The “Smoke & Carbon Monoxide Alarm Regulations 2015” were introduced after a number of fatal fires in the Private Rental Sector (PRS).
Becoming law back in October 2015, this now places legal requirements on PRS landlords to:
- Have a working smoke alarm on each habitable floor within the property
- Have a carbon monoxide alarm in rooms with a solid fuel burning appliance (such as log burner or coal fire)
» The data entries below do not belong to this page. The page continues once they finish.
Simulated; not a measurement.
{"formula": "Zn5Ga", "space_group": "P-62m", "property": "Bader charges", "method": {"name": "r²SCAN, with Bader's analysis of the density", "program": "our DFT code", "known_error": "In our tests on over 100 crystals, our DFT code's and VASP's mean charges of an element differed by 0.01 e in the median, and by about 0.3 e at most, in perchlorates, where our DFT code's match a calculation with all the electrons."}, "notes": ["Sites are numbered by element in the order of the structure's list, and are given only where an element's atoms differ by 0.05 e or more.", "A Bader charge is not an oxidation state: in a salt it's usually smaller, and in an alloy it also counts how the atoms share the space.", "Our own script averages the atoms' charges, and gives any maximum of the density on a bond between two like atoms of a non-metal or metalloid to those atoms.", "Electrons between the atoms, as in an electride, count as an atom's unless the density has a maximum there."], "caution": "The crystal's structure or ground state is in some doubt; see the notes after the results.", "structure": {"cell": {"a": 4.476, "c": 5.313}, "sites": [["Zn", "2c", "1/3", "2/3", 0], ["Zn", "3g", 0.3331, 0, 0.5], ["Ga", "1a", 0, 0, 0]], "relaxed_in": "r²SCAN", "starting_structure": "a calculated one from the Open Quantum Materials Database"}, "values": {"mean_charges_e": {"Zn": 0.02, "Ga": -0.11}, "charges_of_unlike_sites_e": {"Zn1": 0.07, "Zn2": -0.01}, "mean_basin_volumes_Å3": {"Zn": 15.1, "Ga": 16.9}}, "ground_state": {"method": "r²SCAN", "program": "our DFT code", "energy_above_hull_meV_per_atom": 51, "magnetic_order": "none"}, "notes_on_the_results": {"notes": ["The remaining notes are on the crystal's structure and ground state.", "The crystal's relaxation moved far from the starting structure."]}, "run_times": {"this_property": ["Our DFT code, r²SCAN single point with Bader charges (6 atoms, 1,089 k-points): 35 s on 4 vCPUs (Intel Xeon)."]}}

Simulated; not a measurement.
{"formula": "SrZnPF", "space_group": "P4/nmm", "property": "pair of antisites", "of": {"defect": "Sr and Zn on each other's sites", "charge": 0}, "method": {"name": "r²SCAN supercell, relaxed in a fixed cell", "program": "dft", "known_error": "It wasn't checked against measurement; in our tests larger cells changed it by up to 0.52 eV, and may change it by more where the two atoms aren't neighbours or leave their sites."}, "notes": ["Two nearby atoms of unlike elements, from among Sr and Zn, were exchanged in a supercell of 64 atoms that repeats every 11.4 Å, and all atoms were relaxed in the fixed cell.", "Only the neutral defect was calculated, though in a crystal with a gap a charged one may cost less.", "The remaining notes are on the crystal's structure and ground state.", "The gap in r²SCAN is typically 20 to 30% too narrow, by our tests."], "values": {"energy_to_exchange_two_nearby_atoms_eV": 6.43}, "structure": {"origin_choice": 2, "cell": {"a": 4.013, "c": 9.014}, "sites": [["Sr", "2c", 0.25, 0.25, 0.3412], ["Zn", "2a", 0.75, 0.25, 0], ["P", "2c", 0.25, 0.25, 0.8392], ["F", "2b", 0.75, 0.25, 0.5]], "relaxed_in": "r²SCAN", "starting_structure": "a measured one from the Crystallography Open Database"}, "ground_state": {"method": "r²SCAN", "program": "dft", "energy_above_hull_meV_per_atom": 0, "magnetic_order": "none"}, "notes_on_the_results": {"notes": ["The pair is Sr–Zn (3.67 Å), whose exchange takes 6.43 eV.", "The mean distance to the atoms that were nearest to each site goes from 2.46 to 2.02 Å with Zn on Sr's site (4 F) and from 2.48 to 2.73 Å with Sr on Zn's site (4 P). The distances that shorten by 0.4 Å or more, to under 3.6 Å, are 4 F–Zn from 2.46 to 2.02 Å. One Zn atom moves by 0.6 Å.", "The crystal's gap in r²SCAN is 1.19 eV, and the swap leaves no level deep in it, and no free electrons or holes.", "A learned potential (PET-OMat) gave DFT its first guess, and found no other low minimum by pushing the atoms around this pair, leaving aside any in which it goes back."]}, "run_times": {"this_property": ["The learned potential PET-OMat, relaxations of a supercell with an antisite pair (64 atoms, 1 defect position): 35 s on 16 vCPUs (AMD EPYC).", "r²SCAN relaxation in a fixed cell, 2 runs (64 atoms, 9 k-points): 22 s (4 steps) and 36 s (7 steps) on 16 vCPUs (AMD EPYC).", "r²SCAN single point, 3 runs (64 atoms): from 28 s to 34 s (both of those: 9 k-points, spin-polarised) on 16 vCPUs (AMD EPYC), summing to 90 s.", "r²SCAN single point, 2 runs (8 atoms): 6 s (72 k-points) and 10 s (128 k-points) on 4 vCPUs (AMD EPYC).", "Together these used 50 vCPU-minutes.", "Its runs, timed or not, include those on the perfect crystal."]}}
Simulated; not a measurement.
{"series": "Defects between the atoms in 4H-SiC, at a charge of −2, as scatterers of heat", "what_changes": "the guest", "about": "These values are gathered from the members' own records, and the series may have further members that aren't given here. A pair of members is compared in the methods that have both. The methods disagree on it if two put it in opposite orders, each by more than any stated margin, and it's otherwise too close to tell if one is within that margin. Signs are counted likewise. A percentage is null where the mean size is within the margin. Agreement between methods doesn't show that they're right.", "quantities": [{"quantity": "the thermal resistivity that 1e20 defects per cm³ add at 300 K, in m K/kW", "methods_and_checks": ["Each value is from VASP's force constants in that method, our T-matrix for one defect, and phono3py's Boltzmann equation. HSE06 and PBEsol take part of their force constants from r²SCAN, so the three aren't independent. Scattering by free carriers is left out, and for dopants that give them the measured added resistivity is typically four times r²SCAN's. For other impurities r²SCAN's is typically off by a factor of 1.6, either way. Both missed our pass mark of 1.5. Defects nearly always lower the conductivity, so the tally of signs says little here."], "members": [{"member": "O", "r²SCAN": 1.41, "HSE06": 1.37, "PBEsol": 1.57}, {"member": "Fe", "r²SCAN": 2.81, "HSE06": 2.7, "PBEsol": 3.05}], "agreement": {"all methods": {"on_each_member's_sign": {"agree": 2, "disagree": 0}, "on_each_pair's_order": {"agree": 1, "disagree": 0}}, "HSE06 against r²SCAN": {"on_each_member's_sign": {"agree": 2, "disagree": 0}, "on_each_pair's_order": {"agree": 1, "disagree": 0}, "mean_difference": -0.075, "mean_absolute_difference_as_percent_of_the_mean_size": 3.6, "mean_absolute_difference_in_changes_between_members_as_percent_of_their_mean_size": 5.0}, "PBEsol against r²SCAN": {"on_each_member's_sign": {"agree": 2, "disagree": 0}, "on_each_pair's_order": {"agree": 1, "disagree": 0}, "mean_difference": 0.2, "mean_absolute_difference_as_percent_of_the_mean_size": 9.5, "mean_absolute_difference_in_changes_between_members_as_percent_of_their_mean_size": 5.7}}}, {"quantity": "the fall in the conductivity, as a mean over directions, at 300 K with 1e20 defects per cm³, in per cent", "methods_and_checks": ["Each value is from VASP's force constants in that method, our T-matrix for one defect, and phono3py's Boltzmann equation. HSE06 and PBEsol take part of their force constants from r²SCAN, so the three aren't independent. Scattering by free carriers is left out, and for dopants that give them the measured added resistivity is typically four times r²SCAN's. For other impurities r²SCAN's is typically off by a factor of 1.6, either way. Both missed our pass mark of 1.5. Defects nearly always lower the conductivity, so the tally of signs says little here."], "members": [{"member": "O", "r²SCAN": 37.7, "HSE06": 39.2, "PBEsol": 40.0}, {"member": "Fe", "r²SCAN": 54.6, "HSE06": 56.0, "PBEsol": 56.5}], "agreement": {"margin": 1.0, "all methods": {"on_each_member's_sign": {"agree": 2, "disagree": 0}, "on_each_pair's_order": {"agree": 1, "disagree": 0}}, "HSE06 against r²SCAN": {"on_each_member's_sign": {"agree": 2, "disagree": 0}, "on_each_pair's_order": {"agree": 1, "disagree": 0}, "mean_difference": 1.45, "mean_absolute_difference_as_percent_of_the_mean_size": 3.1, "mean_absolute_difference_in_changes_between_members_as_percent_of_their_mean_size": 0.6}, "PBEsol against r²SCAN": {"on_each_member's_sign": {"agree": 2, "disagree": 0}, "on_each_pair's_order": {"agree": 1, "disagree": 0}, "mean_difference": 2.1, "mean_absolute_difference_as_percent_of_the_mean_size": 4.6, "mean_absolute_difference_in_changes_between_members_as_percent_of_their_mean_size": 2.4}}}]}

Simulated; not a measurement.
{"formula": "RbLaW2O8", "space_group": "C2/m", "property": "electric field gradients and quadrupole couplings", "method": {"name": "r²SCAN", "program": "dft", "known_error": "In our tests on 74 crystals, 83 quadrupole couplings of various elements lay typically 10% from the measured ones, and within 25% four times in five, though small ones can be far off."}, "notes": ["The gradients are for atoms at rest. Vzz is the tensor's principal value of largest size. A coupling is the size of eQVzz/h, for the isotope's tabulated quadrupole moment Q (Stone, IAEA, INDC(NDS)-0833, 2021). A site's number counts its element's sites in the structure's order.", "Spin–orbit coupling is left out, which can move the gradients at and beside W. In our tests it moved some heavy elements' by next to nothing, and Bi's in Bi₂Se₃ by over half.", "We haven't compared a gradient at W1 and W2 with measurement, so the known error doesn't cover it.", "The remaining notes are on the crystal's structure and ground state.", "In a wide-gap oxide of Ti, V, Nb, Ta, Mo or W, the gap in r²SCAN is typically 0 to 15% below the measured edge of absorption, by our tests."], "caution": "Some of these results are doubtful; see the notes after them.", "structure": {"cell": {"a": 10.39, "b": 10.941, "c": 7.682, "beta": 126.03}, "sites": [["Rb", "4i", 0.1853, 0, 0.5322], ["La", "4g", 0, 0.1973, 0], ["W", "4h", 0, 0.3369, 0.5], ["W", "4i", 0.3024, 0, 0.0672], ["O", "4i", 0.0836, 0, 0.9084], ["O", "4i", 0.4859, 0, 0.6547], ["O", "8j", 0.0438, 0.2389, 0.3571], ["O", "8j", 0.1667, 0.3745, 0.0519], ["O", "8j", 0.2154, 0.3743, 0.7307]], "relaxed_in": "r²SCAN", "starting_structure": "a measured one from the Crystallography Open Database"}, "values": {"sites": {"Rb": {"Vzz_1e21_V_per_m2": -3.43, "asymmetry": 0.97, "isotope": "87Rb", "quadrupole_coupling_size_MHz": 11.1, "highest_NQR_line_MHz": 6.34}, "La": {"Vzz_1e21_V_per_m2": 5.09, "asymmetry": 0.96, "Vzz_axis": "at 73° to its shortest bond (to O)", "isotope": "139La", "quadrupole_coupling_size_MHz": 25.3, "highest_NQR_line_MHz": 4.9}, "W1": {"Vzz_1e21_V_per_m2": 21.0, "asymmetry": 0.78}, "W2": {"Vzz_1e21_V_per_m2": -13.7, "asymmetry": 0.87}, "O1": {"Vzz_1e21_V_per_m2": -2.59, "asymmetry": 0.61, "isotope": "17O", "quadrupole_coupling_size_MHz": 1.6, "highest_NQR_line_MHz": 0.452}, "O2": {"Vzz_1e21_V_per_m2": -3.49, "asymmetry": 0.18, "isotope": "17O", "quadrupole_coupling_size_MHz": 2.16, "highest_NQR_line_MHz": 0.644}, "O3": {"Vzz_1e21_V_per_m2": 0.5, "asymmetry": 0.83, "isotope": "17O", "quadrupole_coupling_size_MHz": 0.309, "highest_NQR_line_MHz": 0.084}, "O4": {"Vzz_1e21_V_per_m2": -1.1, "asymmetry": 0.87, "isotope": "17O", "quadrupole_coupling_size_MHz": 0.68, "highest_NQR_line_MHz": 0.184}, "O5": {"Vzz_1e21_V_per_m2": -3.22, "asymmetry": 0.73, "isotope": "17O", "quadrupole_coupling_size_MHz": 2.0, "highest_NQR_line_MHz": 0.551}}}, "ground_state": {"method": "r²SCAN", "program": "dft", "energy_above_hull_meV_per_atom": 0, "magnetic_order": "none"}, "notes_on_the_results": {"notes": ["Where the asymmetry is near 1, Vzz's sign and axis say little."]}, "run_times": {"this_property": ["r²SCAN single point with electric field gradients (24 atoms, 120 k-points): 10 s on 16 vCPUs (AMD EPYC)."]}}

This means that for the average 2 storey premises there would need to be 2 smoke alarms. The regulations make no stipulation about the type of alarm(s) to be fitted, and simple cheap battery models will comply with the regulations. For better performance, less false alarms due to cooking fumes and simple “fit and forget” operation for 10 years (although every smoke alarm should always be tested at regular intervals), we recommend the Fire Angel Thermoptek range, which are the type of choice from a large number of UK fire services. The baseplate fits to the ceiling with 2 screws and the alarm itself twists onto the plate. This is easy DIY fitment.
Note that Habitable floors do not include lofts or cellars (unless of course, these are part of the living quarters in which case alarms will need to be fitted)
The “Smoke & Carbon Monoxide Alarm Regulations 2015” also place duties on the landlord to ensure that the smoke alarms are working at the start of the tenancy.
A simple way to ensure compliance here is to test the smoke alarm using the integral button prior to the tenant moving in. Although there are no legally binding forms for these purposes, we have designed a simple sheet which outlines another small number of checks you can do and a space to record the test. This is best practice with regards recording the checks have been completed prior to the start of the tenancy. If you simply click HERE and enter your email address I’ll send one over to you ASAP.
As long as the alarm is checked at the start of the tenancy, ongoing testing is then the responsibility of the tenant. This is the main piece of legislation as far as Landlord Smoke Alarm Regulations are concerned.
Obviously, landlords/agents should be giving this information to tenants so that they are aware of what their responsibilities are as regards ongoing testing and also reporting of any faults.